Tim Toulmin of the Press Complaints Commission believes there should some sort of similar complaints system for blogs. Let's eschew the obvious jibe that he is trying to grab more power for the PCC; is he right?

He says that online generally"there are no professional standards, there is no means of redress. If you want to see how the newspaper industry would look like if it was unchecked, then look at the internet."

Maybe so. Certainly, there is a lot of unpleasant stuff in blogs and blogs do tend to go further than papers in some areas - identifying celebrities and politicians involved in scandals, for example. But anybody who writes a blog is subject to the law and can be sued for libel or prosecuted for hate speech. It may not happen much, but it doesn't happen to papers a great deal, either.
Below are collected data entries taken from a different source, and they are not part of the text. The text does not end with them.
Calculated properties

Task: estimate the r²SCAN result for LaCoFeO6 (P312).
Answer: heat of formation -1.95 eV/atom

Task: estimate the PET-OMat, harmonic (on a structure that the potential relaxed and DFT didn't) result for manganese(II) oxide (MnO) (P42/mnm).
Answer: lowest Γ-point optical phonon frequency from a machine-learned potential (negative if imaginary) 50 cm⁻¹, highest Γ-point phonon frequency without LO-TO splitting (machine-learning potential) 501 cm⁻¹, minimum phonon frequency over cell-doubling q-points with a machine-learned interatomic potential (negative values denote imaginary frequencies) 66 cm⁻¹, imaginary soft-mode frequency from an ML potential (most negative value, 0 if none) 0 cm⁻¹, phonon ω_max (MLIP) 546 cm⁻¹ and average phonon frequency from a machine-learning interatomic potential 284 cm⁻¹
When MnO (Fm-3m) is measured, the highest zone-centre phonon is 267 cm⁻¹ (295 K, infrared reflectivity).

Task: estimate the HSE06 result for AlPO4 (I-4).
Answer: theoretical E_gap 7.66 eV
In experiments on AlPO4 (phase not stated), the optical gap is 8.1 eV.

Q: What does r²SCAN give for SrZnO2 (P4/nmm)?
A: The crystal density is 4.90 g cm⁻³ and the cohesive energy (E_coh) is 4.30 eV/atom.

Compound	Space group	Case	Theory	Result
orthorhombic IrMnO4	#26	-	PBEsol+DMFT	largest long-lived d-shell local moment in the paramagnetic state 3.060 Bohr magnetons; maximum instantaneous local moment of a d shell 3.253 Bohr magnetons
MnTiSb2	P-3m1	on the lattice of MnHfSb2	PBEsol+DMFT	largest long-lived d-shell local moment in the paramagnetic state 3.731 Bohr magnetons; maximum instantaneous local moment of a d shell 3.846 Bohr magnetons
tetragonal Ga2Fe5Cr	#139	-	PBEsol+DMFT	largest long-lived d-shell local moment in the paramagnetic state 1.983 Bohr magnetons; maximum instantaneous local moment of a d shell 2.416 Bohr magnetons
rhombohedral Ti3O	#155	-	PBEsol+DMFT	largest long-lived d-shell local moment in the paramagnetic state 0.131 Bohr magnetons; maximum instantaneous local moment of a d shell 1.624 Bohr magnetons; quasiparticle mass enhancement 1.247
Ta5Cr3	P4/mmm	on the lattice of Ta5Mo3	PBEsol+DMFT	largest long-lived d-shell local moment in the paramagnetic state 0.433 Bohr magnetons; maximum instantaneous local moment of a d shell 1.960 Bohr magnetons; quasiparticle mass enhancement 1.250
hexagonal FeB	#187	+1.5% strain along [1-100], no Poisson relaxation	PBEsol+DMFT	largest long-lived d-shell local moment in the paramagnetic state 0.167 Bohr magnetons; maximum instantaneous local moment of a d shell 1.646 Bohr magnetons; quasiparticle mass enhancement 1.400
orthorhombic Cu4AuRu	#47	-	PBEsol+DMFT	largest long-lived d-shell local moment in the paramagnetic state 0.369 Bohr magnetons; maximum instantaneous local moment of a d shell 1.547 Bohr magnetons; quasiparticle mass enhancement 1.230
BaPbMnO4	I4mm	-	PBEsol+DMFT	largest long-lived d-shell local moment in the paramagnetic state 2.913 Bohr magnetons; maximum instantaneous local moment of a d shell 3.115 Bohr magnetons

Computed values

crystal, functional, remark, density [g/cm3], E-modulus [GPa], mean cationic coordination number ⟨CN⟩, average bond length [Å], formation energy [eV/atom]
a-Hf0.5Ta0.26Nb0.24O2.25, r2SCAN+rVV10, a learned potential made the glass, 7.643, 110, 6.05, 2.044, -3.30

- Co2P2Ra (space group I4/mmm, No. 139): r2SCAN Co spin moment magnitude (with SOC) 0.56 Bohr magnetons, total spin moment (SOC included) 1.04 μB per formula unit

{"formula": "CsAuO2", "sg": "C2/m", "xc": "PBEsol+D3(BJ)", "remark": "doubtful: it relaxed to a cell whose proportions differ from the given one's by over 8%", "formation enthalpy [eV per atom]": -0.81}
{"formula": "CsZnAgSe2", "sg": "Cmme", "xc": "DFT (LDA)", "formation enthalpy [eV per atom]": -0.70}
{"formula": "La₃YO₆", "sg": "P3m1", "xc": "DFT-HSE06", "formation enthalpy [eV per atom]": -3.53}
{"formula": "InGaAl₄As₆", "sg": "P3m1", "xc": "PBEsol+D3(BJ)", "remark": "doubtful: it includes the strain energy of another functional's geometry", "formation enthalpy [eV per atom]": -0.31}
{"formula": "Pt2CuAl", "sg": "Pmmm", "xc": "DFT-PBEsol", "formation enthalpy [eV per atom]": -0.70}
{"formula": "Nb3MoS8", "sg": "R3m", "xc": "rev-vdW-DF2", "remark": "doubtful: it includes the strain energy of another functional's geometry", "formation enthalpy [eV per atom]": -1.18}
{"formula": "Mg₂CoZn₂Cu", "sg": "C2/m", "xc": "optB86b-vdW", "formation enthalpy [eV per atom]": -0.14}
{"formula": "Hf₂Nb₂CN₂", "sg": "Imm2", "xc": "DFT-PBEsol", "formation enthalpy [eV per atom]": -1.18}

Within r²SCAN, Sr3HoRhO6 [R-3c] is found to have an E(VB) − E(VB−1) of 0.00 eV.
Within r²SCAN, AlZrRh2 [I4/mmm] is found to have a R(450 nm) of 39 %, a R(550 nm) of 45 %, a R(633 nm) of 48 % and a R(650 nm) of 50 %.
LaAuZn2 [F-43m] was studied in r²SCAN, where its CIELAB lightness L* equals 84, its CIELAB a* equals 0.00, its yellowness (b*) equals 21 and its C* (CIELAB color) equals 21.
Within r²SCAN, Mg14MnCu [P-6m2] is found to have a resistivity × MFP, worst axis of 16.3 ×10⁻¹⁶ Ω m² and a current spin polarisation P of 26 %.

Formula	Space group	System	Theory	Remark	Result
Fe5Co3B8	Pm	-	HSE06	-	average DOS within approximately ±0.4 eV of the Fermi level 0.247 states/eV per atom; spin polarization P close to the Fermi level -21.46 %; maximum local spin moment 2.639 μB
Al2Pt9Mg	P4/mmm, #123	Al-site Cd, on 1 of 8 sublattice sites	r2SCAN+SOC	-	average DOS within approximately ±0.4 eV of the Fermi level 0.653 states/eV per atom
CrTi2ZrN4	R3m	-	r²SCAN	without LO-TO splitting	ω_max(Γ) 624 cm-1
Al2NiNb(100) surface	I-4m2, #119	film 3.8 angstroms in thickness	MS1	doubtful: it includes the strain energy of another functional's geometry	γ_surf 1.8 J m⁻²
Sc3PTe(010) surface	P2_1/m, #11	film 3.9 angstroms in thickness	PET-MAD-S 1.6 (machine-learned potential)	-	γ_surf 1.1 J m⁻²
SnSc4C2Se	P-6m2, #187	neutral Se antisite on the Sn site, cell size N_atoms = 32	r²SCAN	-	average DOS within approximately ±0.4 eV of the Fermi level 0.191 states/eV per atom
La2Mg3Sr	P4/mmm, #123	-	HSE06	-	calculated band gap E_g 0.0 eV
CoCuSn2	P-3m1	-	r²SCAN	-	ΔH_f 0.1 eV atom⁻¹
ZrHfSe3Te	C2/m, #12	neutral vacancy on the Se sublattice (next to 2 Hf and 1 Zr), 36 atoms per supercell, pure elements as reference	PBEsol	doubtful: it includes the strain energy of another functional's geometry	ΔE_f 2.8 eV
AlCuLaSi2(100) surface	I-4m2, #119	film 8.1 angstroms in thickness	HSE06	-	calculated band gap E_g 0.0 eV
TbAu2Si2	I4/mmm	(100) surface, 6.4 Å film	HSE06	doubtful: it includes the strain energy of another functional's geometry	γ_surf 0.5 J m⁻²
AuPt5	P4/mmm, #123	Pt-site Ga (site 3 of 3), on 1 of 20 sublattice sites	PBEsol	-	substitution energy -1.8 eV
Na2UO4	Pbam	-	HSE06	-	calculated maximum bandgap in the neighbourhood of the Fermi energy 3.894 eV; calculated occupied-unoccupied gap 3.894 eV
In3RhMg2	Pmma, #51	-	HSE06	-	average DOS within approximately ±0.4 eV of the Fermi level 0.276 states/eV per atom
NaO2Br	P2_1/c, #14	neutral vacancy on the Br sublattice, cell size N_atoms = 32	DD-r2SCANH	-	calculated occupied-unoccupied gap 0.000 eV
AlGaIn2As4	P3m1, #156	Al-site Zn, on 1 of 4 sublattice sites	r²SCAN	-	substitution energy 1.1 eV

r2SCAN+rVV10 run on glassy Si44Te56 (remark: a learned potential made the glass; this method failed its lab check; its conductivities tend to be low) finished: κAF(100 K) = 0.112 W m-1 K-1, κAF(150 K) = 0.120 W m-1 K-1, κAF(200 K) = 0.124 W m-1 K-1, κAF(250 K) = 0.127 W m-1 K-1, κAF(400 K) = 0.130 W m-1 K-1, κAF(500 K) = 0.131 W m-1 K-1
Computed values

Q: What does hybrid DFT (HSE06) give for Cd on La's site in amorphous La2O3 (remark: this method failed its lab check; a learned potential made the glass)?
A: The std. dev. of the 0/-1 charge transition level (above VBM, over sites) is 0.28 eV.

Q: What does hybrid DFT (HSE06) give for interstitial Au (Au_{i}) in a-In–Ga–Zn–O (14.3 at.% In, 14.3 at.% Ga, 14.3 at.% Zn and 57.1 at.% O) (remark: this method failed its lab check; a learned potential made the glass; often metastable)?
A: The std. dev. of the +1/0 charge transition level (above VBM, over sites) is 0.36 eV, the std. dev. of the 0/-1 charge transition level (above VBM, over sites) is 0.16 eV and the std. dev. of the +1/-1 charge transition level (above VBM, over sites) is 0.25 eV.

Task: estimate the hybrid DFT (HSE06) result for a bismuth substitutional on aluminum in a-O60Al40 (remark: this method missed its lab check; a learned potential made the glass; often inside a band).
Answer: SD of vertical charge transition level from E_VBM across defect sites (q: +1 → +2) 0.62 eV and SD of vertical charge transition level from E_VBM across defect sites (q: 0 → -1) 0.14 eV

Task: estimate the r2SCAN+rVV10 result for a-B0.56Ca0.38Al0.06O1.31 (remark: a learned potential made the glass; this method failed its lab check; its conductivities tend to be low).
Answer: κAF at 300 K 0.751 W m-1 K-1 and α(300 K) 0.344 mm²/s

Q: What does r2SCAN+rVV10 give for a-Ta0.68Zr0.18Al0.14O2.27 (remark: a learned potential made the glass; this method failed its lab check; its conductivities tend to be low)?
A: The κAF at 300 K is 0.739 W m-1 K-1 and the α(300 K) is 0.324 mm²/s.

Q: What does r2SCAN+rVV10 give for amorphous Hf75Sc20Si5 oxynitride with 50% N (remark: a learned potential made the glass)?
A: The harmonic phonon specific heat at 100 K is 0.118 kJ/(kg K), the harmonic phonon specific heat at 150 K is 0.175 kJ/(kg K), the harmonic phonon specific heat at 200 K is 0.220 kJ/(kg K), the harmonic phonon specific heat at 250 K is 0.255 kJ/(kg K), the harmonic phonon specific heat at 300 K is 0.281 kJ/(kg K) and the harmonic phonon specific heat at 400 K is 0.314 kJ/(kg K).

What's important is that the sanction is there.

Tim Toulmin is a regulator and naturally comes down on the side of control and protection. Many of us think the opposite: that people should be able to say and write what they want, subject to appropriate laws protecting others from real defamation (and not the hurt feelings nonsense that often ends up in the libel courts) and certain forms of speech likely to promote violence (racist language, incitements to kill) etc. (I think this principle should apply to newspapers too and the PCC should be abolished.)

Let's have debates that are vigorous, acrimonious, pungent, unpleasant. Let feelings be hurt, let pride be wounded, let offence be given and received. The internet is still a bastion of free speech: let's keep it that way.